Difference between maven compiletime and runtime
Imagine you are deploying your application to a Java EE compliant server. The server provides all libraries implementing the Java EE standard, so you don't need to deploy them with your application.
During development, you will need the Java EE libraries with the compile time scope, since you need to compile the classes.
During the runtime however the dependencies are provided by the application server. Maven uses the 'provided' scope for such cases.
The following is taken from the maven documentation
compile
This is the default scope, used if none is specified. Compile dependencies are available in all classpaths of a project. Furthermore, those dependencies are propagated to dependent projects.
runtime
This scope indicates that the dependency is not required for compilation, but is for execution. It is in the runtime and test classpaths, but not the compile classpath.
So for example if we have the following two dependencies in our POM:
<dependency>
<groupId>commons-logging</groupId>
<artifactId>commons-logging-api</artifactId>
<version>1.1.3</version>
<scope>compile</scope> <!-- can be ommitted as it is the default -->
</dependency>
<dependency>
<groupId>commons-logging</groupId>
<artifactId>commons-logging</artifactId>
<version>1.1.3</version>
<scope>runtime</scope>
</dependency>
Then the classes from commons-logging-api
would be on the classpath during compilation of my module, whereas classes from commons-logging
would not be available - if by accident I had a direct reference to a class from commons-logging
in one of my project's classes then the build would fail.

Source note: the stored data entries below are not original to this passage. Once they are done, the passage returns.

Relaxed structures: amorphous Hf73Si22Ta5 oxide

A learned potential made each cell by melting and quenching, and DFT then relaxed it at 0 K.

A cell of the glass, with its volume free (Hf24O67Si7Ta2), relaxed in r2SCAN+rVV10:
100
Lattice="10.7267 0 0 0 10.7267 0 0 0 10.7267" pbc="T T T"
O 2.114 6.824 0.064
O 8.25 9.08 0.055
O 7.389 1.309 0.249
O 0.443 2.143 0.186
O 4.186 5.013 0.238
Hf 6.749 7.69 0.195
Hf 3.239 8.391 0.284
Hf 10.347 9.035 0.379
O 4.31 10.181 0.486
O 4.82 2.224 0.772
O 5.052 7.692 1.246
Si 6.259 1.625 1.337
O 7.767 6.589 1.396
O 1.861 3.734 1.534
O 2.584 1.039 1.582
O 10.657 10.629 1.754
Hf 4.041 3.888 1.866
O 9.606 2.512 2.103
O 10.046 8.206 2.184
O 5.893 0.337 2.291
Hf 0.801 1.722 2.315
O 6.703 2.841 2.306
O 2.963 8.677 2.274
Hf 3.908 10.462 2.481
O 10.577 5.629 2.572
O 5.364 5.188 2.7
O 2.958 5.629 2.869
O 8.408 0.441 2.998
Hf 8.901 6.684 2.971
Hf 4.4 7.176 3.149
O 8.066 4.64 3.482
Ta 1.284 4.958 3.468
Hf 8.226 2.457 3.562
O 3.874 2.923 3.582
Hf 9.958 9.844 3.583
O 5.217 9.086 3.654
Si 6.514 5 3.82
O 0.857 3.205 3.858
O 8.248 8.503 3.905
O 6.581 6.635 4.114
Hf 6.949 10.313 4.093
O 0.837 0.528 4.165
O 3.79 0.315 4.396
O 6.546 1.47 4.625
O 3.445 7.612 4.787
O 0.291 8.658 4.783
O 6.055 4.065 5.058
Hf 4.602 2.073 5.188
O 0.881 5.636 5.234
O 9.182 6.335 5.186
O 8.792 10.624 5.348
O 9.12 2.751 5.487
Hf 4.196 9.264 5.573
Si 1.52 0.564 5.677
Ta 7.54 7.513 5.714
O 6.477 9.06 5.775
O 2.488 1.861 5.948
Hf 0.099 7.399 6.171
Hf 10.051 4.409 6.258
O 2.325 9.981 6.301
O 5.063 0.379 6.628
O 6.657 6.253 6.68
O 0.299 0.519 6.817
Hf 9.002 1.214 6.89
O 4.385 3.284 6.877
O 8.961 8.142 6.98
Hf 6.377 4.234 7.116
O 4.551 8.017 7.08
O 6.918 2.235 7.236
O 0.771 3.498 7.171
O 8.421 4.492 7.55
Hf 2.56 2.953 7.727
O 10.472 5.874 7.699
Si 6.098 0.906 7.766
O 1.26 7.971 7.769
O 7.501 10.716 7.859
Hf 1.367 9.978 8.33
O 2.935 5.219 8.512
O 2.358 1.022 8.566
Si 4.744 8.447 8.557
O 9.36 1.878 8.746
Hf 8.252 9.031 8.699
O 5.59 4.787 8.806
O 3.46 9.346 9.008
O 10.092 9.818 9.026
O 5.221 1.179 9.078
Hf 1.258 6.378 9.126
O 7.658 6.96 9.245
O 6.14 8.996 9.161
Hf 9.054 5.543 9.271
Si 4.283 5.441 9.446
O 4.562 7.108 9.55
O 2.69 3.006 9.888
O 0.498 4.607 9.939
O 10.239 7.168 10.022
Hf 3.617 1.012 10.214
O 1.493 9.507 10.415
O 8.485 4.14 10.472
Hf 9.07 2.314 10.637
Si 1.355 3.471 10.702

A cell of the glass, with its volume free (Hf24O67Si7Ta2), relaxed in r2SCAN+rVV10:
100
Lattice="10.9144 0 0 0 10.9144 0 0 0 10.9144" pbc="T T T"
O 6.595 10.589 0.044
O 1.258 1.4 0.108
O 0.404 6.822 0.102
Si 8.699 3.893 0.176
Hf 5.956 3.096 0.28
O 8.7 5.487 0.309
O 8.224 8.281 0.34
O 3.489 6.103 0.406
Ta 2.228 10.778 0.707
O 1.575 4.203 0.845
O 2.429 8.801 0.965
Hf 4.257 7.941 1.122
O 7.84 3.179 1.374
Hf 7.04 9.422 1.577
Hf 0.401 2.706 1.665
O 4.281 3.397 1.72
O 5.978 1.648 1.925
O 6.379 6.985 1.851
O 10.485 8.945 1.905
O 9.862 1.322 1.993
O 5.143 9.424 2.009
O 3.336 0.885 2.071
Hf 2.837 5.186 2.111
Si 4.489 1.963 2.54
O 1.344 10.493 2.472
O 8.274 10.572 2.544
O 3.46 7.075 2.717
O 1.116 6.231 2.78
Hf 7.93 1.641 2.894
Hf 1.678 8.217 2.861
O 10.621 3.996 3.023
O 8.824 6.477 3.03
Si 7.287 6.873 3.239
Hf 10.251 10.5 3.213
O 1.245 1.995 3.355
O 7.207 8.433 3.661
O 3.133 4.497 3.959
Hf 10.46 6.068 4.098
Hf 2.42 0.444 4.173
O 4.34 1.738 4.155
O 6.992 2.931 4.202
O 0.206 8.136 4.237
O 2.868 9.272 4.171
O 6.656 0.39 4.253
O 6.692 5.888 4.392
O 9.41 1.552 4.478
Hf 0.135 2.979 4.84
O 0.599 10.642 4.891
O 9.245 4.473 4.971
O 9.13 9.985 5.191
O 0.906 4.867 5.286
Si 2.529 5.174 5.287
Ta 7.432 4.432 5.393
O 2.799 6.749 5.36
Hf 7.101 9.537 5.351
Hf 6.008 1.682 5.627
O 1.904 1.984 5.698
O 5.577 3.83 6.037
O 9.973 7.031 6.054
Hf 3.322 8.522 6.056
Hf 10.849 8.97 6.117
O 3.259 10.829 6.12
O 5.33 8.942 6.158
Hf 9.125 0.858 6.454
O 7.743 2.601 6.599
O 3.075 4.44 6.623
O 7.166 0.254 6.672
O 10.325 2.604 6.725
Si 2.757 1.26 6.879
O 7.674 8.315 6.923
O 1.638 8.751 7.008
O 4.224 2.065 7.071
Si 4.4 3.729 7.136
O 7.855 5.055 7.16
O 10.443 10.549 7.464
Hf 8.942 6.811 7.757
O 4.232 7.299 7.857
Hf 8.945 3.445 8.08
Hf 5.925 8.358 8.117
O 1.956 1.163 8.259
O 4.799 4.245 8.578
O 10.037 5.081 8.643
O 5.448 10.188 8.669
O 9.428 1.564 8.791
O 7.196 6.87 8.882
O 9.905 8.08 8.877
Hf 0.24 0.628 9.069
O 2.196 5.384 9.096
Hf 4.065 5.915 9.394
O 7.758 3.444 9.822
O 5.341 1.739 9.947
Si 5.343 0.114 10.035
Hf 0.613 5.134 10.152
O 5.293 7.711 10.252
O 0.596 10.023 10.376
O 3.816 10.672 10.606
O 5.757 5.03 10.797
Hf 7.079 6.562 10.826
O 10.228 3.436 10.871
Hf 10.268 8.421 10.858

A cell of the glass, with its volume free (Hf24O67Si7Ta2), relaxed in r2SCAN+rVV10:
100
Lattice="10.6012 0 0 0 10.6012 0 0 0 10.6012" pbc="T T T"
Hf 8.41 1.144 0.135
O 1.45 4.435 0.056
O 6.432 1.658 0.242
Hf 3.492 4.293 0.207
O 7.411 9.814 0.2
O 8.383 3.3 0.267
O 4.294 0.488 0.711
Hf 10.312 3.764 0.846
Si 8.564 8.797 0.821
O 5.397 3.933 1.129
O 9.689 9.968 1.058
Hf 1.709 6.524 1.154
O 5.078 8.815 1.19
O 3.258 2.53 1.319
O 1.74 0.091 1.39
O 10.373 6.012 1.372
Hf 5.239 1.857 2.022
Hf 3.454 9.666 2.025
O 0.758 2.512 2.136
O 2.834 5.027 2.164
O 8.169 7.928 2.171
O 8.702 1.414 2.318
O 5.761 6.483 2.326
O 2.111 8.133 2.277
Hf 0.084 0.506 2.542
O 9.396 4.236 2.649
O 6.481 10.597 2.772
Hf 6.023 8.259 2.944
O 6.894 3.108 3.075
Hf 2.439 3.228 3.13
Hf 9.47 6.225 3.125
O 3.981 0.617 3.215
Hf 5.697 4.716 3.164
Si 7.838 0.516 3.444
O 4.415 3.072 3.538
O 4.155 8.618 3.691
O 8.985 10.02 3.748
O 0.738 6.652 3.91
O 7.634 5.515 4.032
O 0.811 9.846 3.959
Hf 8.597 3.232 4.231
O 10.226 1.927 4.345
Hf 2.156 8.395 4.488
O 2.135 1.737 4.685
O 1.862 4.279 4.682
O 7.656 1.419 4.767
O 5.075 5.34 4.92
O 10.004 4.861 5.015
O 9.082 7.466 4.957
O 6.614 7.801 5.04
Si 1.117 5.599 5.155
Hf 4.126 0.919 5.277
O 2.696 6.558 5.304
Si 7.71 6.619 5.302
Si 0.75 1.883 5.524
Hf 9.792 9.439 5.532
O 5.73 10.427 5.741
O 3.021 9.783 5.782
Si 4.104 6.027 5.945
O 5.4 2.359 6.074
O 0.813 8.339 6.116
O 0.356 0.537 6.438
O 8.513 3.077 6.412
O 8.166 10.027 6.503
O 7.899 5.623 6.564
O 0.516 3.017 6.679
O 0.769 5.761 6.783
O 4.866 7.222 6.766
Hf 7.084 1.323 6.853
Ta 9.592 4.696 7.019
Hf 6.249 8.888 6.993
O 3.281 1.413 7.086
O 3.688 5.006 7.149
Hf 2.176 10.143 7.618
Hf 4.386 3.119 7.692
O 7.661 7.844 7.882
O 2.644 7.789 8.027
O 6.123 0.007 8.205
Ta 0.758 7.471 8.204
Hf 10.301 1.915 8.314
O 6.299 2.802 8.343
O 9.638 6.354 8.276
O 0.365 9.264 8.353
O 8.497 1.171 8.665
O 9.86 3.845 8.696
O 1.383 1.027 8.783
Hf 4.235 6.707 8.752
Si 8.258 6.89 9.021
O 5.382 8.269 9.022
O 4.88 4.778 9.277
O 3.385 10.211 9.28
O 3.433 2.719 9.439
O 7.408 5.635 9.543
Hf 6.648 3.831 10.042
O 0.999 7.217 9.999
Hf 5.464 10.025 10.021
O 8.853 7.756 10.246
Hf 2.513 1.162 10.419
O 10.372 1.858 10.472
O 3.372 6.391 10.535

A cell of the glass, with its volume free (Hf24O67Si7Ta2), relaxed in r2SCAN+rVV10:
100
Lattice="10.8558 0 0 0 10.8558 0 0 0 10.8558" pbc="T T T"
O 9.262 2.618 0.118
Ta 3.577 0.14 0.161
O 0.066 8.463 0.308
O 1.512 10.804 0.284
O 3.099 1.964 0.498
O 6.989 5.44 0.614
O 8.006 0.426 0.899
O 8.139 8.535 0.921
O 9.786 5.443 1.023
O 1.908 7.048 1.152
Hf 4.076 7.129 1.226
Hf 6.531 9.923 1.243
O 3.37 9.243 1.254
O 5.06 0.633 1.443
Hf 10.064 1.12 1.386
Hf 2.469 3.476 1.491
O 5.833 8.003 1.611
O 0.584 2.672 1.72
O 3.885 5.091 1.726
Hf 1.344 9.352 1.707
Hf 7.47 6.8 1.882
O 10.465 10.232 2.427
Hf 10.205 4.12 2.603
O 2.084 0.348 2.712
O 1.252 5.045 2.68
Si 1.623 6.605 2.727
O 9.153 2.278 2.814
O 3.687 2.832 3.049
O 0.479 7.711 3.038
Hf 5.236 1.509 3.217
O 6.056 6.091 3.232
O 6.284 10.296 3.283
O 6.182 3.279 3.425
O 8.4 4.795 3.364
O 3.087 6.936 3.381
Hf 4.613 4.637 3.631
O 8.368 7.433 3.672
Hf 9.769 8.827 3.928
Si 2.466 0.049 4.214
Hf 8.099 2.864 4.416
O 2.222 9.331 4.387
O 8.614 10.342 4.358
O 4.12 0.421 4.543
O 10.641 3.984 4.529
Si 7.098 10.591 4.687
O 6.733 1.328 4.782
Hf 7.307 5.961 4.85
O 3.041 4.667 5.048
O 4.99 8.121 5.204
Hf 3.039 7.742 5.373
O 2.105 1.01 5.521
O 5.561 5.083 5.47
O 1.334 6.647 5.484
O 9.281 1.818 5.66
Hf 1.123 4.684 5.764
O 10.218 8.575 5.756
O 8.025 4.323 5.868
Si 3.688 1.152 6.051
O 4.264 2.618 6.142
O 6.639 9.904 6.111
O 7.236 7.292 6.348
Si 6.047 8.372 6.383
Hf 4.242 4.547 6.878
O 10.433 5.748 6.927
Si 10.179 1.743 6.965
O 2.151 8.621 7.016
O 0.195 3.182 7.068
O 3.77 6.556 7.1
O 4.192 0.152 7.159
Hf 0.326 7.664 7.171
O 0.174 0.478 7.337
Hf 9.162 4.329 7.511
O 2.278 4.364 7.611
O 5.324 8.577 7.855
O 9.164 2.23 8.203
O 6.613 1.498 8.277
Hf 5.64 10.525 8.504
O 4.957 3.78 8.594
Hf 3.337 7.848 8.604
O 10.658 9.095 8.554
O 7.772 4.799 8.724
Ta 1.212 3.681 9.022
O 1.478 6.928 8.962
Hf 0.943 10.684 9.071
O 1.371 1.89 9.237
Si 5.645 2.493 9.217
O 7.682 10.141 9.192
O 2.932 9.897 9.331
O 10.38 4.54 9.352
O 4.605 1.248 9.578
O 9.44 7.013 9.616
Hf 8.211 1.249 9.759
Hf 9.212 8.941 10.049
O 10.032 0.166 10.219
O 4.115 6.995 10.185
O 6.801 2.782 10.352
O 5.327 9.905 10.43
Hf 8.337 4.415 10.543
Hf 0.289 6.485 10.542
O 1.791 4.517 10.625

A cell of the glass, with its volume free (Hf24O67Si7Ta2), relaxed in r2SCAN+rVV10:
100
Lattice="10.8934 0 0 0 10.8934 0 0 0 10.8934" pbc="T T T"
O 1.591 8.31 0.138
O 1.279 5.752 0.25
O 7.994 9.09 0.327
Si 2.631 9.549 0.336
O 7.343 6.205 0.379
O 7.392 3.341 0.746
O 10.058 7.445 0.662
O 8.054 0.956 0.893
Hf 9.446 10.504 1.025
O 3.796 8.716 1.088
Hf 5.885 4.742 1.191
O 1.98 10.726 1.242
Hf 2.703 6.595 1.423
Hf 10.565 5.517 1.545
O 1.778 2.222 1.724
Hf 8.047 7.626 1.711
O 5.114 3.118 2.001
O 5.646 0.201 2.094
Hf 6.611 1.923 2.145
O 10.353 3.602 2.099
O 4.4 5.866 2.231
O 6.216 7.821 2.459
O 10.521 0.326 2.627
Si 0.987 3.352 2.583
O 1.567 4.868 2.566
O 8.843 9.298 2.746
Hf 4.97 9.426 2.65
O 9.22 6.303 2.83
O 1.564 7.516 2.784
Hf 1.719 0.428 3.169
O 6.835 5.139 3.167
O 3.122 9.748 3.363
O 7.109 2.106 4.03
O 0.902 2.53 4.02
Hf 5.426 6.353 3.992
Hf 9.718 10.291 4.332
O 3.078 1.174 4.415
Hf 2.122 8.358 4.509
O 0.791 9.923 4.48
Hf 8.485 5.383 4.567
O 3.562 6.97 4.64
O 5.548 9.002 4.59
O 9.528 3.636 5.044
O 7.179 7.025 5.032
O 7.673 10.703 5.019
Si 10.719 2.538 5.238
O 10.068 1.077 5.345
Si 6.908 1.263 5.39
O 5.002 5.074 5.495
O 9.8 6.354 5.629
Ta 7.127 8.871 5.613
Si 3.781 0.515 5.686
O 5.382 0.757 5.665
O 9.171 8.866 5.827
O 2.638 3.736 5.942
O 3.193 9.855 5.983
O 1.373 7.27 6.145
Hf 2.891 5.643 6.182
O 7.579 4.747 6.315
O 7.574 1.995 6.642
O 0.267 2.894 6.766
Hf 10.374 7.559 7.04
O 3.175 1.092 7.099
Hf 8.945 3.441 7.191
Hf 5.839 4.857 7.326
O 6.574 9.039 7.325
O 4.253 6.203 7.535
O 0.32 9.63 7.589
Hf 2.221 2.896 7.716
Hf 2.29 10.146 7.837
O 4.647 3.341 7.911
O 1.972 4.992 7.979
O 9.797 5.179 8.078
O 3.197 8.464 8.432
O 1.222 0.993 8.536
O 8.718 7.639 8.592
O 9.419 2.163 8.694
O 6.365 6.357 8.678
Hf 10.254 0.266 8.772
O 7.526 3.935 8.775
O 0.344 7.207 9.025
Ta 4.556 7.359 9.101
O 8.216 0.028 9.171
Hf 7.446 9.092 9.254
Hf 0.54 5.059 9.373
Si 4.803 2.872 9.487
Hf 8.221 5.761 9.452
O 5.951 1.749 9.707
O 3.33 2.267 9.714
O 1.044 3.193 9.671
O 5.611 8.747 9.836
O 2.737 10.492 9.91
Hf 7.84 2.121 10.04
O 10.362 9.53 10.143
O 5.099 4.218 10.318
Si 0.103 8.059 10.38
O 3.789 6.54 10.523
Hf 1.692 1.485 10.632
O 10.605 0.928 10.719
O 9.725 4.995 10.659

Relaxed point defects in GeZnIn2N4 (Pmn21)

Each is one defect in a periodic cell, named by the atoms that it adds and removes. Nearby atoms may have rearranged, and its site needn't be the most stable one. Unless it was free, the lattice is the bulk crystal's, which may come from another functional.

Ge in place of one N atom (Ge9In16N31Zn8, charge +5), loosely relaxed in r2SCAN+rVV10:
64
Lattice="6.7227 5.7975 -5.4442 6.7227 -5.7975 -5.4442 -6.7227 5.7975 -5.4442" pbc="T T T"
Ge 6.725 5.322 -14.485
N 5.148 4.083 -14.184
N 8.303 4.083 -14.184
Ge 3.441 4.884 -13.612
Zn 6.714 3.654 -12.663
N 3.387 4.922 -11.764
N 1.621 1.94 -11.511
N 5.201 1.987 -11.546
N 8.255 1.98 -11.539
N 1.591 7.649 -11.464
N 6.723 4.972 -11.236
In 1.755 9.691 -11.037
Zn 3.388 0.989 -10.927
Ge 6.725 1.033 -10.927
Zn 10.059 0.989 -10.927
In 1.661 4.034 -10.936
Zn 3.385 6.752 -10.94
In 4.892 3.958 -10.686
In 8.554 3.957 -10.692
N 6.724 0.956 -9.065
N 0.002 6.725 -9.063
N 3.271 0.803 -8.908
N 10.178 0.801 -8.907
N 3.369 6.537 -8.92
N 4.851 -1.772 -8.758
N 8.599 -1.774 -8.755
N -1.757 3.965 -8.774
N 1.762 3.965 -8.776
N 4.929 3.951 -8.553
N 8.521 3.951 -8.558
Zn 6.726 4.857 -8.488
In -1.714 7.607 -8.265
In 1.715 7.61 -8.257
Ge 3.286 -0.913 -8.169
Zn 6.727 -0.882 -8.217
In 5.017 1.817 -8.165
In 8.432 1.819 -8.169
Zn 0.002 4.904 -8.196
In -1.68 1.941 -8.12
In 1.684 1.943 -8.119
Ge -3.314 4.844 -8.133
Ge 3.317 4.846 -8.132
N 3.339 -0.876 -6.322
N -3.318 4.961 -6.283
N 3.322 4.959 -6.282
N 6.724 -0.696 -6.218
N 0.002 5.115 -6.19
N 5.105 -3.858 -6.065
N -1.557 1.881 -5.991
N 1.557 1.882 -5.99
N 5.134 1.851 -6.016
Ge 6.724 -4.626 -5.933
In 4.974 3.894 -5.596
In 5.065 -1.764 -5.49
Zn 3.338 0.954 -5.496
Ge 6.725 1.005 -5.475
In -1.633 3.987 -5.452
N 6.726 5.178 -5.515
Ge 0 0.998 -5.403
In 1.637 3.989 -5.449
N 3.354 0.737 -3.478
N 0 1 -3.503
In -1.76 1.967 -2.833
In 1.762 1.965 -2.833

Ge in place of one N atom (Ge9In16N31Zn8, charge +7), loosely relaxed in r2SCAN+rVV10:
64
Lattice="6.7227 5.7975 -5.4442 6.7227 -5.7975 -5.4442 -6.7227 5.7975 -5.4442" pbc="T T T"
N 8.48 3.924 -14.184
N 4.93 3.953 -14.158
Zn 6.722 4.799 -13.656
Ge 3.497 4.811 -13.386
N 6.689 5.034 -11.636
N 5.103 1.886 -11.492
N 3.433 4.927 -11.547
N 1.559 1.739 -11.384
N 8.333 1.83 -11.417
N 1.539 7.657 -11.43
In 1.595 3.882 -11.17
Zn 3.464 0.784 -11.023
Ge 6.658 1.107 -10.958
In 8.388 3.93 -10.879
In 1.588 9.731 -10.878
Zn 10.157 1.284 -10.78
In 5.062 3.89 -10.761
Zn 2.931 6.559 -10.657
In 8.473 -0.661 -10.023
N -0.064 0.784 -9.116
N 6.821 0.811 -9.095
N 3.521 0.628 -8.975
N -0.025 6.809 -9.011
In 1.777 1.678 -8.912
N 4.914 -1.948 -8.751
N 10.07 0.717 -8.795
N -1.889 3.887 -8.783
N 8.425 3.939 -8.749
N 3.284 6.439 -8.729
N 1.608 3.826 -8.638
N 4.879 3.862 -8.644
Zn -0.317 5.005 -8.485
N 8.525 -1.835 -8.299
Ge 3.332 -1.049 -8.201
In -1.574 1.879 -8.227
Zn 6.675 4.8 -8.162
In -1.751 7.705 -8.19
In 5.07 1.784 -8.145
In 8.397 1.926 -8.096
Ge 3.306 4.694 -8.144
In 1.659 7.692 -8.124
Zn 6.518 -0.953 -8.036
Ge 1.12 3.664 -6.784
N -0.223 2.362 -6.374
N 3.313 -0.926 -6.341
N 2.884 4.275 -6.275
N -3.368 4.735 -6.323
N 6.564 4.942 -6.184
N 5.118 -3.976 -6.085
N 6.64 -0.729 -6.062
N 0.051 5.093 -6.15
N 5.143 1.835 -6.024
Ge 6.617 -4.941 -5.529
In 4.999 -1.923 -5.498
Zn 3.676 0.721 -5.372
Ge 0.031 0.827 -5.381
Ge 6.693 1.016 -5.422
In 4.892 3.852 -5.419
In -1.64 3.962 -5.415
N -0.007 0.872 -3.588
N 3.334 0.706 -3.436
In -1.744 1.801 -2.766
Ge 3.279 -1.034 -2.735
In 1.7 1.839 -2.727

Ge in place of one N atom (Ge9In16N31Zn8, charge -1), loosely relaxed in r2SCAN+rVV10:
64
Lattice="6.7227 5.7975 -5.4442 6.7227 -5.7975 -5.4442 -6.7227 5.7975 -5.4442" pbc="T T T"
N 4.915 3.961 -14.197
N 8.5 3.951 -14.142
Ge 3.373 4.85 -13.578
Zn 6.707 4.883 -13.608
N 3.373 4.9 -11.725
N 6.616 4.955 -11.578
N 1.566 1.801 -11.539
N 1.605 7.643 -11.464
N 5.085 1.872 -11.448
N 8.271 1.905 -11.402
Zn 3.353 0.866 -10.979
In 1.661 3.9 -11.031
Zn 10.089 1.008 -10.875
Ge 6.667 1.061 -10.866
In 8.383 4.005 -10.886
Zn 3.308 6.722 -10.867
Ge 0.065 6.783 -10.865
In 4.976 3.891 -10.816
In 1.66 9.696 -10.85
N -0.015 0.884 -9.093
N 3.4 0.694 -8.971
N 6.701 0.962 -9.004
N 0.015 6.75 -9.003
N 10.091 0.772 -8.86
N 1.775 4.023 -8.882
N 3.333 6.578 -8.858
N 4.956 -1.856 -8.747
N -1.754 3.917 -8.697
N 4.89 3.922 -8.674
N 8.515 3.959 -8.732
N 8.479 -1.774 -8.605
In 1.707 1.911 -8.419
Ge 3.377 -0.987 -8.179
In 8.412 1.888 -8.173
Ge 3.318 4.845 -8.172
Zn 0.031 4.884 -8.183
Zn 6.675 -0.885 -8.15
In -1.649 1.841 -8.14
In 4.973 1.842 -8.126
Ge -3.34 4.771 -8.117
Zn 6.7 4.819 -8.137
In -1.67 7.705 -8.146
In 1.687 7.685 -8.105
N 3.43 -1.032 -6.31
N -3.36 4.788 -6.267
N 3.375 5.011 -6.315
N -0.062 5.171 -6.172
N 6.699 -0.731 -6.132
N 6.706 4.977 -6.133
N 5.156 -3.956 -6.013
N -1.694 1.811 -5.988
Ge 1.812 1.862 -5.964
N 5.249 1.851 -6
Ge 6.712 -4.87 -5.506
In -1.62 3.895 -5.454
In 4.976 3.913 -5.464
In 5.105 -1.927 -5.399
Ge -0.159 0.887 -5.394
Zn 3.691 0.741 -5.34
In 1.642 4.223 -5.341
N -0.088 0.845 -3.504
N 3.435 0.7 -3.326
In 1.685 1.859 -2.871
In -1.724 1.884 -2.702

Ge in place of one N atom (Ge9In16N31Zn8, charge +2, atomic moments summing to 2.1 μB), loosely relaxed in r2SCAN+rVV10:
64
Lattice="6.7227 5.7975 -5.4442 6.7227 -5.7975 -5.4442 -6.7227 5.7975 -5.4442" pbc="T T T"
N 4.917 3.968 -14.19
N 8.481 3.972 -14.151
Ge 3.374 4.851 -13.593
Zn 6.696 4.885 -13.624
N 3.363 4.913 -11.738
N 6.637 4.991 -11.59
N 5.095 1.862 -11.469
N 1.582 7.668 -11.469
N 1.544 1.848 -11.446
N 8.266 1.876 -11.444
Zn 3.366 0.889 -10.976
In 1.633 3.972 -11.01
Ge 6.67 1.045 -10.884
Zn 10.065 0.998 -10.891
In 4.966 3.879 -10.852
In 8.365 3.947 -10.883
Zn 3.275 6.73 -10.881
Ge 0.043 6.796 -10.873
In 1.645 9.726 -10.863
N -0.055 0.902 -9.07
N 6.704 0.946 -9.027
N -0.011 6.744 -9.017
N 3.405 0.725 -8.935
N 10.06 0.763 -8.879
N 3.332 6.574 -8.877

However during runtime or test compilation & execution the classes from commons-logging would be on the classpath so could be used (i.e. by classes from commons-logging-api
, or directly in tests of the project).
Both compile
and runtime
dependencies are included transitively (under the same scope) by Maven when your project is referenced as a dependency in another project.
p.s. As mentioned by kostja there is also the provided
scope
provided
This is much like compile, but indicates you expect the JDK or a container to provide the dependency at runtime. For example, when building a web application for the Java Enterprise Edition, you would set the dependency on the Servlet API and related Java EE APIs to scope provided because the web container provides those classes. This scope is only available on the compilation and test classpath, and is not transitive.
Basically the difference between provided
and compile
is that provided
dependencies are not transitive.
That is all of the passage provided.